Schedule and What to Hand In

I'd like to meet with each team the end of next week for about 15 minutes.  Information on how to sign up for a meeting time will be sent shortly.  Think of the meeting as "Part 1 Turn-in," but without the hassle of having to write a report.  You should have (easily) gotten through you initial design by then, and have at least started implementation.

In class on March 15, hand in a single report from your team that includes:

  1. a description of what your file system is trying to accomplish
  2. a description of the design for the file system you implemented.  This might include a discussion of other approaches you considered but rejected, if any.
  3. a description (not code) of what you had to do to implement (e.g., which files required major changes, and of what sort)
  4. a description of how you tested your file system (for functionality), and whether or not it works
  5. a description of the goals and design of your hypothetical persistent file system.  (Again, you might also describe other ideas you discussed but rejected, and say why.)
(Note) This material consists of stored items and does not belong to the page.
B 4.722 7.088 22.889
B 0.204 8.611 22.892
B 2.032 8.601 22.898
B 2.929 10.12 22.887
B 4.719 10.125 22.911
B 0.2 11.656 22.931
B 2.01 11.659 22.926
B 2.907 13.209 22.931
B 4.718 13.207 22.926
B 0.222 14.745 22.887
B 2.012 14.74 22.911
Hf 1.119 0.946 24.673
Hf 3.826 2.473 24.666
Hf 1.123 4.005 24.672
Hf 3.83 5.545 24.673
Hf 1.119 7.078 24.667
Hf 3.826 8.605 24.673
Hf 1.117 10.131 24.667
Hf 3.821 11.662 24.671
Hf 1.114 13.204 24.671
Hf 3.825 14.734 24.667
B 2.922 0.947 26.408
B 4.729 0.946 26.408
B 0.215 2.478 26.408
B 2.022 2.478 26.408
B 2.922 4.01 26.408
B 4.729 4.009 26.408
B 0.215 5.541 26.408
B 2.022 5.541 26.408
B 2.922 7.072 26.408
B 4.729 7.072 26.408
B 0.215 8.604 26.408
B 2.022 8.604 26.408
B 2.922 10.136 26.408
B 4.729 10.135 26.408
B 0.215 11.667 26.408
B 2.022 11.667 26.408
B 2.922 13.198 26.408
B 4.729 13.198 26.408
B 0.215 14.73 26.408
B 2.022 14.73 26.408
Hf 1.118 0.947 28.161
Hf 3.825 2.478 28.161
Hf 1.118 4.01 28.161
Hf 3.825 5.541 28.161
Hf 1.118 7.072 28.161
Hf 3.825 8.604 28.161
Hf 1.118 10.136 28.161
Hf 3.825 11.667 28.161
Hf 1.118 13.198 28.161
Hf 3.825 14.73 28.161
B 2.922 0.944 29.891
B 4.729 0.944 29.891
B 0.214 2.476 29.891
B 2.022 2.476 29.891
B 2.922 4.007 29.891
B 4.729 4.007 29.891
B 0.214 5.539 29.891
B 2.022 5.539 29.891
B 2.922 7.07 29.891
B 4.729 7.07 29.891
B 0.214 8.602 29.891
B 2.022 8.602 29.891
B 2.922 10.133 29.891
B 4.729 10.133 29.891
B 0.214 11.665 29.891
B 2.022 11.665 29.891
B 2.922 13.196 29.891
B 4.729 13.196 29.891
B 0.214 14.728 29.891
B 2.022 14.728 29.891
Hf 1.117 0.945 31.645
Hf 3.824 2.476 31.645
Hf 1.117 4.008 31.645
Hf 3.824 5.539 31.645
Hf 1.117 7.071 31.645
Hf 3.824 8.602 31.645
Hf 1.117 10.134 31.645
Hf 3.824 11.665 31.645
Hf 1.117 13.197 31.645
Hf 3.824 14.728 31.645
B 2.921 0.945 33.274
B 4.733 0.942 33.272
B 0.214 2.476 33.274
B 2.026 2.474 33.272
B 2.921 4.008 33.274
B 4.733 4.005 33.272
B 0.214 5.539 33.274
B 2.026 5.537 33.272
B 2.921 7.071 33.274
B 4.733 7.068 33.272
B 0.214 8.602 33.274
B 2.026 8.6 33.272
B 2.921 10.134 33.274
B 4.733 10.131 33.272
B 0.214 11.665 33.274
B 2.026 11.663 33.272
B 2.921 13.197 33.274
B 4.733 13.194 33.272
B 0.214 14.728 33.274
B 2.026 14.726 33.272

The strained slab of P6/mmm HfB2(0001) alone (80 B and 40 Hf atoms), relaxed in r2SCAN+rVV10:
120
Lattice="5.4147 0 0 0 15.315 0 0 0 25.6" pbc="T T F"
Hf 1.096 0.943 6.768
Hf 3.804 2.475 6.768
Hf 1.096 4.006 6.768
Hf 3.804 5.538 6.768
Hf 1.096 7.069 6.768
Hf 3.804 8.601 6.768
Hf 1.096 10.132 6.768
Hf 3.803 11.664 6.768
Hf 1.096 13.195 6.768
Hf 3.804 14.727 6.768
B 2.9 0.943 8.462
B 4.707 0.943 8.462
B 0.192 2.475 8.462
B 2 2.474 8.462
B 2.9 4.006 8.462
B 4.707 4.006 8.462
B 0.193 5.538 8.462
B 2 5.538 8.462
B 2.9 7.069 8.462
B 4.707 7.069 8.462
B 0.193 8.601 8.462
B 2 8.601 8.462
B 2.9 10.132 8.462
B 4.707 10.132 8.462
B 0.193 11.664 8.462
B 2 11.664 8.462
B 2.9 13.195 8.462
B 4.707 13.195 8.462
B 0.193 14.726 8.462
B 2 14.727 8.462
Hf 1.096 0.943 10.213
Hf 3.804 2.475 10.213
Hf 1.096 4.006 10.213
Hf 3.804 5.538 10.213
Hf 1.096 7.069 10.213
Hf 3.804 8.601 10.213
Hf 1.096 10.132 10.213
Hf 3.804 11.664 10.213
Hf 1.096 13.195 10.213
Hf 3.804 14.727 10.213
B 2.9 0.943 11.958
B 4.707 0.943 11.958
B 0.193 2.475 11.958
B 2 2.474 11.958
B 2.9 4.006 11.958
B 4.707 4.006 11.958
B 0.193 5.538 11.958
B 2 5.537 11.958
B 2.9 7.069 11.958
B 4.707 7.069 11.958
B 0.193 8.601 11.958
B 2 8.6 11.958
B 2.9 10.132 11.958
B 4.707 10.132 11.958
B 0.193 11.664 11.958
B 2 11.663 11.958
B 2.9 13.195 11.958
B 4.707 13.195 11.958
B 0.193 14.727 11.958
B 2 14.726 11.958
Hf 1.096 0.943 13.711
Hf 3.803 2.475 13.711
Hf 1.096 4.006 13.711
Hf 3.803 5.538 13.711
Hf 1.096 7.069 13.711
Hf 3.803 8.601 13.711
Hf 1.096 10.132 13.711
Hf 3.803 11.664 13.711
Hf 1.096 13.195 13.711
Hf 3.803 14.727 13.711
B 2.9 0.941 15.441
B 4.707 0.941 15.441
B 0.192 2.473 15.441
B 2 2.473 15.441
B 2.9 4.004 15.441
B 4.707 4.004 15.441
B 0.192 5.535 15.441
B 2 5.536 15.441
B 2.9 7.067 15.441
B 4.707 7.067 15.441
B 0.192 8.598 15.441
B 2 8.599 15.441
B 2.9 10.13 15.441
B 4.707 10.13 15.441
B 0.192 11.662 15.441
B 2 11.662 15.441
B 2.9 13.193 15.441
B 4.707 13.193 15.441
B 0.192 14.725 15.441
B 2 14.725 15.441
Hf 1.095 0.941 17.195
Hf 3.802 2.473 17.195
Hf 1.095 4.004 17.195
Hf 3.802 5.536 17.195
Hf 1.095 7.067 17.195
Hf 3.802 8.599 17.195
Hf 1.095 10.13 17.195
Hf 3.802 11.662 17.195
Hf 1.095 13.193 17.195
Hf 3.802 14.725 17.195
B 2.899 0.941 18.824
B 4.711 0.939 18.822
B 0.192 2.473 18.824
B 2.003 2.47 18.822
B 2.899 4.004 18.824
B 4.711 4.002 18.822
B 0.192 5.536 18.824
B 2.003 5.534 18.822
B 2.899 7.067 18.824
B 4.711 7.065 18.822
B 0.192 8.599 18.824
B 2.003 8.597 18.822
B 2.899 10.13 18.824
B 4.711 10.128 18.822
B 0.192 11.662 18.824
B 2.003 11.659 18.822
B 2.899 13.193 18.824
B 4.711 13.191 18.822
B 0.192 14.725 18.824
B 2.003 14.723 18.822

The interface (80 B, 40 Hf, 20 La and 40 Ru atoms), relaxed in r2SCAN+rVV10:
180
Lattice="5.4147 0 0 0 15.315 0 0 0 40.32" pbc="T T F"
Ru 2.753 6.224 6.905
Ru 2.753 13.881 6.905
La 0.033 7.412 7.549
La 0.033 15.07 7.549
La 2.73 2.182 7.643
La 2.73 9.84 7.643
Ru 1.258 4.625 7.987
Ru 4.229 4.617 7.997
Ru 1.258 12.283 7.987
Ru 4.229 12.274 7.997
Ru 2.741 6.8 9.231
Ru 2.741 14.458 9.231
Ru 0.027 2.735 9.325
Ru 0.027 10.392 9.325
Ru 1.365 0.887 10.439
Ru 4.094 0.9 10.429
Ru 1.365 8.544 10.439
Ru 4.094 8.557 10.429
La 2.729 3.801 10.644
La 0.021 5.79 10.615
La 2.729 11.458 10.644
La 0.021 13.447 10.615
Ru 0.013 2.885 11.931
Ru 0.013 10.543 11.931
Ru 2.711 6.721 11.994
Ru 2.711 14.378 11.994
La 0 0 13.272
La 2.707 1.914 13.272
Ru 1.354 4.786 13.272
Ru 4.061 4.786 13.272
La 0 7.657 13.272
La 2.707 9.572 13.272
Ru 1.354 12.443 13.272
Ru 4.061 12.443 13.272
Ru 5.384 2.833 14.578
Ru 2.629 6.794 14.603
Ru 2.673 14.311 14.608
Ru 0.009 10.6 14.747
La 2.64 3.773 15.751
La 5.272 5.898 15.767
La 5.37 13.48 16.033
Ru 1.479 0.848 16.134
Ru 3.889 0.856 16.116
La 2.692 11.536 16.09
Ru 3.979 8.697 16.236
Ru 1.483 8.612 16.277
Ru 5.369 2.654 17.004
Ru 2.517 6.547 17.311
Ru 5.411 10.449 17.298
Ru 2.633 14.266 17.588
Ru 4.132 4.646 18.153
Ru 1.172 4.669 18.182
La 5.36 0.237 19.001
La 2.666 2.237 18.993
La 2.671 9.676 19.015
Ru 1.138 12.339 19.034
La 5.32 7.202 19.079
Ru 4.205 12.355 19.057
Ru 2.652 14.362 20.005
Ru 2.653 5.366 20.073
B 0.854 11.38 21.217
B 4.452 11.379 21.218
B 1.746 0.704 21.32
B 3.563 0.703 21.323
B 0.838 2.239 21.267
B 4.47 2.239 21.27
B 1.738 3.793 21.33
B 3.57 3.794 21.331
B 1.727 12.906 21.302
B 3.579 12.907 21.303
B 0.834 5.346 21.355
B 4.47 5.345 21.355
B 1.738 6.896 21.366
B 3.563 6.895 21.375
B 0.849 8.421 21.38
B 4.453 8.422 21.386
B 0.856 14.473 21.382
B 4.452 14.472 21.381
B 1.749 9.895 21.483
B 3.554 9.895 21.488
Hf 5.362 0.728 23.044
Hf 2.654 2.247 23.025
Hf 5.361 3.773 23.031
Hf 2.652 5.314 23.056
Hf 5.359 6.856 23.074
Hf 2.651 8.383 23.104
Hf 5.36 9.919 23.079
Hf 2.654 11.443 23.064
Hf 5.361 12.96 23.052
Hf 2.654 14.5 23.07
B 1.749 0.721 24.796
B 3.559 0.721 24.796
B 0.849 2.252 24.8
B 4.459 2.252 24.8
B 1.75 3.781 24.797
B 3.557 3.781 24.797
B 0.846 5.312 24.809
B 4.46 5.312 24.809
B 1.748 6.842 24.818
B 3.558 6.842 24.819
B 0.847 8.38 24.82
B 4.458 8.38 24.819
B 1.747 9.913 24.826
B 3.559 9.913 24.826
B 0.849 11.444 24.811
B 4.457 11.444 24.811
B 1.749 12.975 24.808
B 3.559 12.975 24.808
B 0.847 14.503 24.808
B 4.46 14.503 24.809
Hf 5.361 0.72 26.554
Hf 2.653 2.252 26.554
Hf 5.361 3.783 26.554
Hf 2.653 5.315 26.554
Hf 5.361 6.846 26.554
Hf 2.653 8.378 26.554
Hf 5.361 9.909 26.554
Hf 2.653 11.441 26.554
Hf 5.361 12.972 26.554
Hf 2.653 14.504 26.554
B 1.75 0.72 28.306
B 3.557 0.72 28.306
B 0.85 2.252 28.306
B 4.457 2.252 28.306
B 1.75 3.783 28.306
B 3.557 3.783 28.306
B 0.85 5.315 28.306
B 4.457 5.315 28.306
B 1.75 6.846 28.306
B 3.557 6.846 28.306
B 0.85 8.377 28.306
B 4.457 8.378 28.306
B 1.75 9.909 28.306
B 3.557 9.909 28.306
B 0.85 11.441 28.306
B 4.457 11.441 28.306
B 1.75 12.972 28.306
B 3.557 12.972 28.306
B 0.85 14.504 28.306
B 4.457 14.504 28.306
Hf 5.359 0.72 30.055
Hf 2.652 2.252 30.055
Hf 5.359 3.783 30.055
Hf 2.652 5.315 30.055
Hf 5.359 6.846 30.055
Hf 2.652 8.378 30.055
Hf 5.359 9.909 30.055
Hf 2.652 11.441 30.055
Hf 5.359 12.972 30.055
Hf 2.652 14.504 30.055
B 1.747 0.719 31.763
B 3.555 0.719 31.763
B 0.847 2.25 31.763
B 4.455 2.25 31.763
B 1.747 3.782 31.763
B 3.555 3.782 31.763
B 0.847 5.313 31.763
B 4.455 5.313 31.763
B 1.747 6.845 31.763
B 3.555 6.845 31.763
B 0.847 8.376 31.763
B 4.455 8.376 31.763
B 1.747 9.908 31.763
B 3.555 9.908 31.763
B 0.847 11.439 31.763
B 4.455 11.439 31.763
B 1.747 12.971 31.763
B 3.555 12.971 31.763
B 0.847 14.502 31.763
B 4.455 14.502 31.763
Hf 5.361 0.721 33.487
Hf 2.654 2.252 33.487
Hf 5.361 3.784 33.487
Hf 2.654 5.315 33.487
Hf 5.361 6.847 33.487
Hf 2.654 8.378 33.487
Hf 5.361 9.91 33.487
Hf 2.654 11.441 33.487
Hf 5.361 12.973 33.487
Hf 2.654 14.504 33.487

I imagine these reports will be in the range of 4-10 pages.

While we are not asking for code, please make sure to keep a copy as we may ask for it after reading your report.

Teams and Grading

Teamwork is a double edged sword in classes.  On the one hand, I'm hoping that working in teams will let you learn more with less effort, and with more fun.  On the other hand, there are many problems that could in theory arise, not the least of which is disagreements over who is contributing and who isn't.  These sorts of problems are not too frequent, in my experience, but if you find yourself in one, or think you might be edging into one, please get in touch with me as early as possible.  I'll say in advance that the only way I can handle these problems is by speaking with everyone involved, to get all sides of the picture.  Often the problems are mainly communication issues, and can be resolved.  That, at least, is the outcome we'll hope for.

For grading, all team members are rowing the same boat, and the default is one grade per boat.